Skin-in-the-Game Score (1-10)
Score of 6/10: The 50%+ promoter stake provides baseline alignment, and the Sekhsaria family has a credible long-term track record (Ambuja Cements was a world-class company under their stewardship). However, the absence of visible insider buying during significant price weakness, combined with management churn, limits the score.
Board Quality
Strengths: The 57% independence ratio meets SEBI requirements. The independents bring genuinely diverse expertise. Rajendra Chitale (CA + LLB, managing partner of Chitale & Associates) adds financial and audit capability. Alok Nanda, as former GE South Asia CTO, brings technology and R&D perspective. Ashok Kumar Barat's extensive CEO experience (Forbes & Co, HUL, RPG, Pepsi) provides operational challenge capability. Bijal Ajinkya (Khaitan & Co partner, first Indian-qualified lawyer admitted to the American College of Trust and Estate Practitioners) adds legal and international structuring expertise.
Concerns: Rajendra Chitale previously served on the Ambuja Cements board (also a Sekhsaria promoter company) and has been on the Everest board since 2018, raising a question about his true independence from the promoter family's influence. Two directors (Barat and Ajinkya) were appointed as recently as March 2024, so they are still building institutional knowledge.
Missing Expertise: The board lacks an independent director with deep fibre-cement or building-products manufacturing experience. The new MD (Khurana) fills this gap operationally, but independent challenge on product strategy and manufacturing efficiency would be valuable.
The Verdict
Governance Grade
Strongest Positives: The Sekhsaria family's track record with Ambuja Cements – building it into India's most efficient cement company and making a disciplined exit to Holcim – provides genuine confidence in their long-term business judgment. The hire of Hemant Khurana as MD, with his 24-year domain pedigree from Saint-Gobain Weber, signals serious intent to fix the business. His compensation structure, tied to revenue growth and ROCE with escalating targets, is well-designed. Board independence at 57% with capable independent directors is solid.
Real Concerns: Management churn is the biggest governance risk. Rajesh Joshi lasted only 18 months. This pattern suggests either the promoters set unrealistic expectations, they micromanage, or the business is structurally harder to turn around than expected. The CRISIL credit downgrade from A to A- with negative outlook (November 2025) adds execution risk during this leadership transition. The stock's 55%+ decline and negative ROE (-5.6%) mean that governance quality is being tested under real stress.

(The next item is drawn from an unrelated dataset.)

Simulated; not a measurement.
{"property": "nucleation of a metal on a surface: a small cluster, flat against heaped", "metal": "Ni", "atoms": 5, "substrate": "bare monoclinic HfO₂(-111)", "series": ["Ni clusters on bare monoclinic HfO₂(-111), by the number of atoms", "Clusters of 5 atoms on bare monoclinic HfO₂(-111), by the metal", "Clusters of 5 Ni atoms, by the substrate"], "slab": "The slab was cut from the bulk crystal, with 3 trilayers, of which the lowest is held. Its back is bare and relaxed. Its cell has 108 atoms.", "method": "Plane-wave PAW DFT, with a dipole correction, a 2×2 k-mesh and 0.03 eV of Gaussian smearing, from which the energies are extrapolated to none. r²SCAN+rVV10 (cutoff 570 eV) chose the structures. PBEsol (510 eV) and rev-vdW-DF2 (510 eV) relaxed those again wherever they give a value, with no wider search. All are on r²SCAN+rVV10's lattice. In the DFT code each final energy had a search for lower electronic states with collinear spins, which doesn't try every magnetic order. There is no spin–orbit, zero-point or thermal term, and no vibrations were calculated. The free atom is in each method's lowest state, which needn't be the real atom's.", "search": "The learned potentials PET-MAD-S v1.6.0 and PET-OMat-S v1.0.0 (with D3) and a third one relaxed 490 random, grown and altered starts, and any that split or came within 4.3 Å of its periodic image was dropped. r²SCAN+rVV10 at 450 eV on a 1×1 k-mesh shifted off Γ began to relax 24 of their low structures, and went on with 8, of which 3 had the full settings. A potential also chose some of the relaxations' steps, but every structure here ends on DFT's own forces (at most 0.06 eV/Å, or 0.08 in the other relaxed methods).", "definitions": "A cluster is heaped if an atom sits on top of others, or stands over 1.2 Å above one and clearly further from the slab, so an upright one counts. Any other is called flat, and can be tilted, puckered or even three-dimensional. Either may be a saddle. One under which a bond of the slab has parted counts apart, as reacted. Reactions, alloying and defects weren't searched for. But for their difference, the energies are of the lower of flat and heaped, and a positive binding is a gain.", "known_errors": "This method missed our own marks against measurements. In r²SCAN+rVV10, dimers' binding on metals had a median error of 47% (0.09 eV; always guessing the measured median gives 34%), too strong in 6 of 14, with the right sign in 10 of 11 changes over 0.1 eV. Lone atoms' binding, nearly all on metals, had a median error of 26% (0.53 eV; always guessing the measured median gives 15%), too strong in 21 of 26, with the right sign in 48 of 62 changes over 0.1 eV. Whether the flat cluster of six is the lower gave the observed wetting in 50 of 59 pairs, and wrongly said 'wets' in 9 and 'does not wet' in 0, while guessing that metals alone are wetted gets 50. No nitride, silica or passivated face was among these. A search of twice the effort from another seed, on 25 random pairs of this sort, ended over 0.1 eV lower for 8 of 129 structures and as much higher for 1 (by at most 1.2 eV, or 11% of that one's binding against free atoms). It found 6 forms that the first hadn't, and missed 3. With a denser mesh (and a metal one layer thicker) or a wider sheet, the binding per atom of 12 clusters of four against free atoms moved by at most 0.09 eV (2%). Heaped less flat moved by at most 0.11 eV (10% of its mean size), but for one case whose new search missed the lowest heap, by 2.0 eV.", "doubts": ["Some of these results are doubtful; see the notes after them."], "energies_eV": {"heaped less flat, for the whole cluster (positive if flat is lower)": {"r²SCAN+rVV10": -0.34, "PBEsol": -0.81, "rev-vdW-DF2": -0.68}, "binding per atom, against lone adatoms": {"r²SCAN+rVV10": 1.14, "PBEsol": 1.51, "rev-vdW-DF2": 1.44}, "binding of the last atom, against a lone adatom": {"r²SCAN+rVV10": 1.66, "PBEsol": 2.2, "rev-vdW-DF2": 1.98}, "energy per atom over the bulk metal": {"r²SCAN+rVV10": 1.53, "PBEsol": 1.55, "rev-vdW-DF2": 1.44}, "binding per atom, against free atoms": {"r²SCAN+rVV10": 3.32, "PBEsol": 3.91, "rev-vdW-DF2": 3.44}, "binding against two clusters, of 3 and 2 atoms": {"r²SCAN+rVV10": 1.57, "PBEsol": 2.48, "rev-vdW-DF2": 2.26}}, "agreement_on_the_sign": {"heaped less flat, for the whole cluster (positive if flat is lower)": "all 3 methods agree", "binding per atom, against lone adatoms": "all 3 methods agree"}, "structures_in_r²SCAN+rVV10": {"surface_cell_ang": [[11.87, 0.0], [-4.94, 11.03]], "flat": {"shape": "planar", "raised_atoms": 0, "distances_between_neighbours_ang": [2.24, 2.27, 2.3, 2.31, 2.31, 2.38, 2.6], "each_atom's_nearest_in_the_slab_ang": ["O 1.92", "Hf 2.68, O 2.84", "O 1.87", "O 2.01", "O 1.92"], "heights_over_the_clean_slab's_highest_atom_but_H_ang": [0.98, 1.13, 0.98, 0.72, 0.82], "largest_move_of_a_slab_atom_but_H_ang": 0.66, "bader_charge_e": 0.32, "atoms'_Hirshfeld_moments_muB": [1.1, 0.0, 1.0, 0.7, 1.1], "moment_of_the_cell_muB": 4.0, "highest_filled_and_lowest_empty_level_on_the_mesh_from_the_vacuum_eV": [-4.51, -3.87], "binding_within_the_cluster_lifted_off_and_frozen_eV": 9.92, "binding_of_that_frozen_cluster_to_the_slab_eV": 6.32, "distance_to_its_periodic_image_ang": 7.7, "atoms_from_its_middle_ang": ["Ni 1.50 -0.89 0.06", "Ni -0.66 -0.11 0.21", "Ni -0.29 -2.35 0.06", "Ni 1.00 1.43 -0.21", "Ni -1.55 1.92 -0.11"], "nearest_slab_atoms_ang": ["O -1.26 -3.64 -0.88", "O -0.77 3.47 -0.94", "O 2.49 -1.17 -1.57", "O 2.19 2.67 -1.24", "O -3.42 2.72 -1.41", "Hf 0.27 -0.60 -2.26", "Hf 0.39 2.71 -2.49", "Hf -2.81 0.53 -2.08", "O -0.91 1.17 -2.72", "O -1.67 -1.24 -2.20", "Hf 3.43 0.79 -1.80", "O 1.61 0.89 -3.08", "O 0.77 -2.64 -2.85", "Hf -2.24 4.51 -1.89", "Hf -2.91 -2.86 -1.88", "Hf -0.23 -4.58 -2.43", "O 1.60 -4.70 -1.41"]}, "heaped": {"shape": "three-dimensional", "raised_atoms": 1, "distances_between_neighbours_ang": [2.26, 2.26, 2.28, 2.28, 2.33, 2.34, 2.35, 2.36, 2.91], "each_atom's_nearest_in_the_slab_ang": ["O 1.90", "O 2.03, O 2.04", "O 1.87", "O 1.96", "O 3.82"], "heights_over_the_clean_slab's_highest_atom_but_H_ang": [0.92, 0.46, 1.0, 0.83, 2.41], "largest_move_of_a_slab_atom_but_H_ang": 0.42, "bader_charge_e": 0.32, "atoms'_Hirshfeld_moments_muB": [0.2, 0.7, 0.5, 0.5, 0.5], "moment_of_the_cell_muB": 2.0, "highest_filled_and_lowest_empty_level_on_the_mesh_from_the_vacuum_eV": [-3.95, -3.37], "binding_within_the_cluster_lifted_off_and_frozen_eV": 10.78, "binding_of_that_frozen_cluster_to_the_slab_eV": 5.8, "distance_to_its_periodic_image_ang": 9.5, "atoms_from_its_middle_ang": ["Ni 1.13 -1.00 -0.21", "Ni -1.01 0.93 -0.66", "Ni 1.26 1.28 -0.12", "Ni -1.21 -1.30 -0.29", "Ni -0.18 0.08 1.29"], "nearest_slab_atoms_ang": ["O 1.93 2.43 -1.44", "O 2.09 -1.67 -1.70", "O -1.91 -1.68 -2.08", "O -1.21 0.71 -2.67", "O -1.09 2.91 -1.12", "Hf 0.06 -1.09 -2.50", "Hf 0.14 2.32 -2.65", "Hf 3.15 0.32 -1.92", "Hf -3.18 0.09 -2.26", "O -1.66 -4.18 -1.11", "O -3.76 2.16 -1.68", "O 1.31 0.48 -3.24", "Hf -3.21 -3.36 -2.04", "O -4.33 -1.51 -1.58"]}}, "lone_adatom": {"binding_against_the_free_atom_eV": {"r²SCAN+rVV10": 2.17, "PBEsol": 2.4, "rev-vdW-DF2": 1.99}, "in_r²SCAN+rVV10": {"each_atom's_nearest_in_the_slab_ang": ["O 1.93, O 2.07"], "heights_over_the_clean_slab's_highest_atom_but_H_ang": [0.66], "largest_move_of_a_slab_atom_but_H_ang": 0.18, "bader_charge_e": 0.13, "atoms'_Hirshfeld_moments_muB": [1.6], "moment_of_the_cell_muB": 2.0, "highest_filled_and_lowest_empty_level_on_the_mesh_from_the_vacuum_eV": [-4.44, -2.92]}}, "free_atom's_unpaired_electrons": {"r²SCAN+rVV10": 2.0, "PBEsol": 2.0, "rev-vdW-DF2": 2.0, "HSE06+D3(BJ)": 2.0}, "bulk_metal_cohesive_energy_eV": {"r²SCAN+rVV10": 4.85, "PBEsol": 5.46, "rev-vdW-DF2": 4.88}, "clean_slab_in_r²SCAN+rVV10": {"band_edges_from_the_vacuum_on_a_2x2_mesh_through_Gamma_eV": [-6.84, -2.35]}, "other_runs": "Those of the lone adatom, the clean slab and the other references are in this pair's record of two atoms, and each smaller cluster's in its own.", "notes_on_the_results": {"doubts": ["With 1 Ni a reacted structure lies lower in r²SCAN+rVV10, so the intact ones that the energies use are only metastable.", "The program questioned the state or energy of the heaped cluster in r²SCAN+rVV10 (unconfirmed_state) and the free atom in rev-vdW-DF2 (unconfirmed_state)."]}, "run_times": ["relaxations with a learned potential, and not DFT, 5 runs (113 atoms): 2 to 30 s each on one shared H100.", "search for a cluster's structures on the learned potential PET-MAD-S v1.6.0 (113 atoms): 635 s on 8 vCPUs (AMD EPYC).", "search for a cluster's structures on the learned potential PET-OMat-S v1.0.0 (113 atoms): 488 s on 8 vCPUs (AMD EPYC).", "r²SCAN+rVV10 points of a first look at a cluster, in the DFT code, 13 runs (113 atoms): 206 to 634 s each on 8 vCPUs (AMD EPYC, Intel Xeon).", "r²SCAN+rVV10 points of a first look at a cluster (first steps chosen on PET-MAD-S v1.6.0, corrected to them), in the DFT code, 4 runs (113 atoms): 238 to 445 s each on 8 vCPUs (AMD EPYC).", "r²SCAN+rVV10 points of a first look at a cluster (first steps chosen on PET-OMat-S v1.0.0, corrected to them), in the DFT code, 7 runs (113 atoms): 281 to 864 s each on 8 vCPUs (AMD EPYC, Intel Xeon).", "r²SCAN+rVV10 points that relax a cluster, in the DFT code, 4 runs (113 atoms): 367 to 552 s each on 8 vCPUs (AMD EPYC, Intel Xeon).", "r²SCAN+rVV10 points that relax a cluster (first steps chosen on PET-OMat-S v1.0.0, corrected to them), in the DFT code, 2 runs (113 atoms): 410 to 417 s each on 8 vCPUs (AMD EPYC, Intel Xeon).", "r²SCAN+rVV10 points that relax a cluster (first steps chosen on PET-MAD-S v1.6.0, corrected to them), in the DFT code, 2 runs (113 atoms): 213 to 369 s each on 8 vCPUs (AMD EPYC).", "r²SCAN+rVV10 points that relax a cluster, with the search for lower states, in the DFT code, 2 runs (113 atoms): 2,644 to 5,484 s each on 16 vCPUs (AMD EPYC, Intel Xeon).", "r²SCAN+rVV10 points that relax a cluster, with the search for lower states (first steps chosen on PET-MAD-S v1.6.0, corrected to them), in the DFT code (113 atoms): 7,363 s on 16 vCPUs (Intel Xeon).", "PBEsol points that relax a cluster, with the search for lower states, in the DFT code, 2 runs (113 atoms): 3,613 to 11,242 s each on 16 vCPUs (Intel Xeon).", "rev-vdW-DF2 points that relax a cluster, with the search for lower states, in the DFT code (113 atoms): 1,652 s on 16 vCPUs (AMD EPYC).", "r²SCAN+rVV10 single points of a cluster lifted off its slab, with the search for lower states, in the DFT code, 2 runs (5 atoms): 610 to 2,297 s each on 8 vCPUs (Intel Xeon).", "PBEsol points that relax a cluster, with the search for lower states (first steps chosen on PET-MAD-S v1.6.0, corrected to them), in the DFT code (113 atoms): 2,526 s on 16 vCPUs (Intel Xeon Platinum 8375C).", "rev-vdW-DF2 points that relax a cluster, with the search for lower states (first steps chosen on PET-MAD-S v1.6.0, corrected to them), in the DFT code (113 atoms): 1,519 s on 16 vCPUs (Intel Xeon 6975P-C)."]}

Upgrade Catalyst: Sustained improvement in ROCE toward Khurana's targets (5% in FY2026, 10% in FY2027), combined with Khurana completing at least 18+ months without departure, would justify upgrading to B+.
Downgrade Trigger: Another MD departure within two years, further credit downgrades, or evidence of promoter entities extracting value during financial stress would push this to C+ territory.